A rather eager exhaust note from its i-VTEC four pot further adds to the entertainment value when pushing the CR-Z hard too. Though perhaps the one item that secures this eco coupe as a true Honda sports car is its availability with a short-throw six-speed manual transmission — a rarity for a hybrid — which can be had in place of the standard CVT. 

And just as a nerdy side note here, it is worth pointing out that the CR-Z can’t actually run on electric power alone. Such is obvious from the Integrated Motor Assist (IMA) name given to this hybrid system, and does goes to some lengths in explaining how then Honda had managed to make a manual transmission work with this petrol-electric powertrain combination.  

This prospect of a constantly running petrol-engine however doesn’t really put that much of a damper on the fuel consumption of this eco-friendly hybrid, with there being consistent claims by owners having achieved about 15 km/l during their day-to-day commutes. Naturally being a Honda, servicing and overall running costs would also be expectedly lower than its comparable continental counterparts. 

Despite the horror stories many associate with owning a used hybrid too, Honda’s hybrid system has however been known to be one of the more reliable units on the market. There are nevertheless some instances of faulty hybrid inverters that could konk out, and that could cost from RM 3,000 to be set right again. As with any hybrid, the CR-Z’s drive batteries also do eventually degrade and die, with a replacement being a roughly RM 6,000 bill when that time comes. 
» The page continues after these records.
ML estimates for real and hypothetical materials (not calculations):

| compound | symmetry | system | functional | remark | result |
|---|---|---|---|---|---|
| BaNdGaO4 | P2_12_12_1, no. 19 | K substituting for Ba (K_Ba), growth conditions most conducive to defect formation | ML-r2SCAN with HSE06 band edges | further charges may be stable | formation energy with the Fermi level at midgap -0.45 eV |
| ZnBi2TeSe3 | P1, no. 1 | Bi on the Zn site (Bi_Zn), growth conditions most conducive to defect formation | ML-r2SCAN+rVV10 with HSE06 band edges | further charges may be stable | formation energy with the Fermi level at midgap 0.49 eV |
| AgZn2AlTe4 | I-42m | interstitial H, in the growth that favours it most | ML-r2SCAN+rVV10 with HSE06 band edges | further charges may be stable | formation energy with the Fermi level at midgap 1.85 eV |
| CsNbO2F2 | Amm2 | Cs on Nb's site, in the growth that favours it most | ML-r2SCAN with HSE06 band edges | further charges may be stable | formation energy with the Fermi level at midgap 4.61 eV |
| Sr3Y2PdWO10 | C222_1, no. 20 | O vacancy defect (Vac_O), growth conditions most conducive to defect formation | ML-r2SCAN with HSE06 band edges | further charges may be stable | formation energy with the Fermi level at midgap 2.36 eV |
| AgMg2AlTe4 | I-42m | As on Te's site | an ML model of the study of a defect (r2SCAN+rVV10, against HSE06's band edges, with one trapped carrier's self-interaction removed) | further charges may be stable | defect formation energy (DFE) with EF at the center of the band gap, under defect-favoring growth conditions 0.85 eV |
| ordered Hf0.25Zr0.75O2 | P-42m, no. 111 | H in an interstitial position (H_i) | an ML model of the study of a defect (r2SCAN, against HSE06's band edges) | further charges may be stable | defect formation energy (DFE) with EF at the center of the band gap, under defect-favoring growth conditions 1.10 eV |
| Ca3Ga4O9 | Cmm2, no. 35 | P in an interstitial position (P_i) | an ML model of the study of a defect (r2SCAN, against HSE06's band edges) | further charges may be stable | defect formation energy (DFE) with EF at the center of the band gap, under defect-favoring growth conditions 1.50 eV |
| cubic Zn2Ti3O8 | - | Cu in an interstitial position (Cu_i), growth conditions most conducive to defect formation | ML-r2SCAN with HSE06 band edges | further charges may be stable | formation energy with the Fermi level at midgap 0.00 eV |
| olivine MnPO4 | - | La substituting for Mn (La_Mn), growth conditions most conducive to defect formation | ML-r2SCAN with HSE06 band edges | further charges may be stable | formation energy with the Fermi level at midgap 3.15 eV |
| Sn3Br4F8 | P21/c | interstitial O | an ML model of the study of a defect (r2SCAN, against HSE06's band edges) | further charges may be stable | defect formation energy (DFE) with EF at the center of the band gap, under defect-favoring growth conditions 2.34 eV |
| SrSnO3 | P-1, no. 2 | F substituting for O (F_O), growth conditions most conducive to defect formation | ML-r2SCAN with HSE06 band edges | further charges may be stable | formation energy with the Fermi level at midgap -0.19 eV |
| NaHfO2F | P2_1/m, no. 11 | O vacancy defect (Vac_O), growth conditions most conducive to defect formation | ML-r2SCAN with HSE06 band edges | further charges may be stable | formation energy with the Fermi level at midgap -0.49 eV |
| GaAsO4 | P3121 | interstitial O, in the growth that favours it most | ML-r2SCAN with HSE06 band edges | further charges may be stable | formation energy with the Fermi level at midgap 3.20 eV |
| In2GaAlP4 | I-4, no. 82 | B substituting for P (B_P) | an ML model of the study of a defect (r2SCAN+rVV10, against HSE06's band edges) | further charges may be stable | defect formation energy (DFE) with EF at the center of the band gap, under defect-favoring growth conditions 2.58 eV |
| Cu3NbSe2S2 | Cmm2, no. 35 | H in an interstitial position (H_i), growth conditions most conducive to defect formation | ML-r2SCAN with HSE06 band edges | further charges may be stable | formation energy with the Fermi level at midgap 2.11 eV |
| Zr3SiO8 | I-42m, no. 121 | Al substituting for Zr (Al_Zr), growth conditions most conducive to defect formation | ML-r2SCAN with HSE06 band edges | further charges may be stable | formation energy with the Fermi level at midgap 0.21 eV |
| CsSnBi | Cmc2_1, no. 36 | O substituting for Bi (O_Bi), growth conditions most conducive to defect formation | ML-r2SCAN+rVV10 with HSE06 band edges | further charges may be stable | formation energy with the Fermi level at midgap 1.72 eV |
| monoclinic YAl$_{3}$N$_{4}$ | No. 8 | Mn at the Y position, at the chemical potential limit most favorable to the defect | ML-r2SCAN with HSE06 band edges | further charges may be stable | formation energy with the Fermi level at midgap -1.17 eV |
| Ag2CdSnO3S | Cm | interstitial Ag | an ML model of the study of a defect (r2SCAN+rVV10, against HSE06's band edges) | further charges may be stable | defect formation energy (DFE) with EF at the center of the band gap, under defect-favoring growth conditions 0.36 eV |
| Y2Si2O7 | P2_1/m, no. 11 | Cl substituting for O (Cl_O), growth conditions most conducive to defect formation | ML-r2SCAN with HSE06 band edges | further charges may be stable | formation energy with the Fermi level at midgap 1.44 eV |
| Mg3IrO6 | P2_1/c, no. 14 | Co substituting for Mg (Co_Mg) | an ML model of the study of a defect (r2SCAN, against HSE06's band edges) | further charges may be stable | defect formation energy (DFE) with EF at the center of the band gap, under defect-favoring growth conditions 0.23 eV |
| ordered ZnTe0.25Se0.75 | R3m, no. 160 | Ge substituting for Zn (Ge_Zn), growth conditions most conducive to defect formation | ML-r2SCAN+rVV10 with HSE06 band edges | further charges may be stable | formation energy with the Fermi level at midgap 1.25 eV |
| La3Cu3Bi4 | I-43d, no. 220 | La on the Cu site (La_Cu), growth conditions most conducive to defect formation | ML-r2SCAN+rVV10 with HSE06 band edges | further charges may be stable | formation energy with the Fermi level at midgap 5.10 eV |
| BeZnTe2 | I-42d | Ho on Zn's site, in the growth that favours it most | ML-r2SCAN+rVV10 with HSE06 band edges | further charges may be stable | formation energy with the Fermi level at midgap 2.35 eV |
| Mg2Ni3O8 | C2/m | Mn on Ni's site | an ML model of the study of a defect (r2SCAN, against HSE06's band edges) | further charges may be stable | defect formation energy (DFE) with EF at the center of the band gap, under defect-favoring growth conditions -0.06 eV |
| Ba2YSbO6 | Fm-3m, no. 225 | H in an interstitial position (H_i) | an ML model of the study of a defect (r2SCAN, against HSE06's band edges) | further charges may be stable | defect formation energy (DFE) with EF at the center of the band gap, under defect-favoring growth conditions 1.50 eV |
| LuBeAsTe | P3m1 | As vacancy, in the growth that favours it most | ML-r2SCAN with HSE06 band edges | further charges may be stable | formation energy with the Fermi level at midgap 1.98 eV |
| Cs2NdHgSbTe3S3 | Imm2, no. 44 | Hg vacancy defect (Vac_Hg), growth conditions most conducive to defect formation | ML-r2SCAN+rVV10 with HSE06 band edges | further charges may be stable | formation energy with the Fermi level at midgap 1.03 eV |
| LiPbGa5O9 | P21/c | Li on Pb's site, in the growth that favours it most | ML-r2SCAN with HSE06 band edges | further charges may be stable | formation energy with the Fermi level at midgap 0.86 eV |
| BaMoO3(SeO3) | P2_1/c, no. 14 | K substituting for Ba (K_Ba), growth conditions most conducive to defect formation | ML-r2SCAN with HSE06 band edges | further charges may be stable | formation energy with the Fermi level at midgap 0.47 eV |
| ZnBe2Te3 | P3_1, no. 144 | O substituting for Te (O_Te) | an ML model of the study of a defect (r2SCAN, against HSE06's band edges) | further charges may be stable | defect formation energy (DFE) with EF at the center of the band gap, under defect-favoring growth conditions 2.77 eV |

Moving inside the CR-Z meanwhile, this compact coupe unfortunately didn’t inherit the packaging genius of the Jazz and does suffer a little more on practicality front than one might expect from a Honda product. Due to its drive batteries being stuffed under the boot floor, its titchy 225 litres of cargo capacity for instance is really only good enough for the weekly shopping or weekend getaway and not all that much more. 

Though even smaller than its shallow boot are its token rear seats, which are probably only suitable for the most flexible and short-legged of bipeds. Folding down the rear seat backs down does however handily expand cargo capacity to a significantly more usable 410 litres, which apparently translates to enough space for for two golf bags.

Things do get much better up front too, with a pair of supportive bucket seats and an adequately premium feeling cabin. A long list of standard equipment was throw in to further reinforce its premium-ness too, with said list including such creature comforts as cruise control, a six-speaker sound system and even a chilled glovebox. 

Priced from RM 40,000 for a pre-facelift example and from RM 50,000 for the post-facelift models, the CR-Z at this price does certainly make a compelling case for itself being an entry-level daily-driver sports car. Sure, it perhaps ain’t no true competitor to the Civic Type R and some might even call it sacrilegious to call this a truly hot Honda, but eco coupe is undoubtably still fun yet frugal and premium yet affordable enough to persuade most auto enthusiasts in saying yes to it over a brand-new but soul-less econobox and perhaps even the cheapo petrolhead’s go-to of a  clapped-out continental chariot. 

And if all that is said above still isn’t convincing enough, just know too then there are still indeed some who work in this trade that runs one of these compact hybrid Honda coupes as their personal car. ‘Nuff said, I think.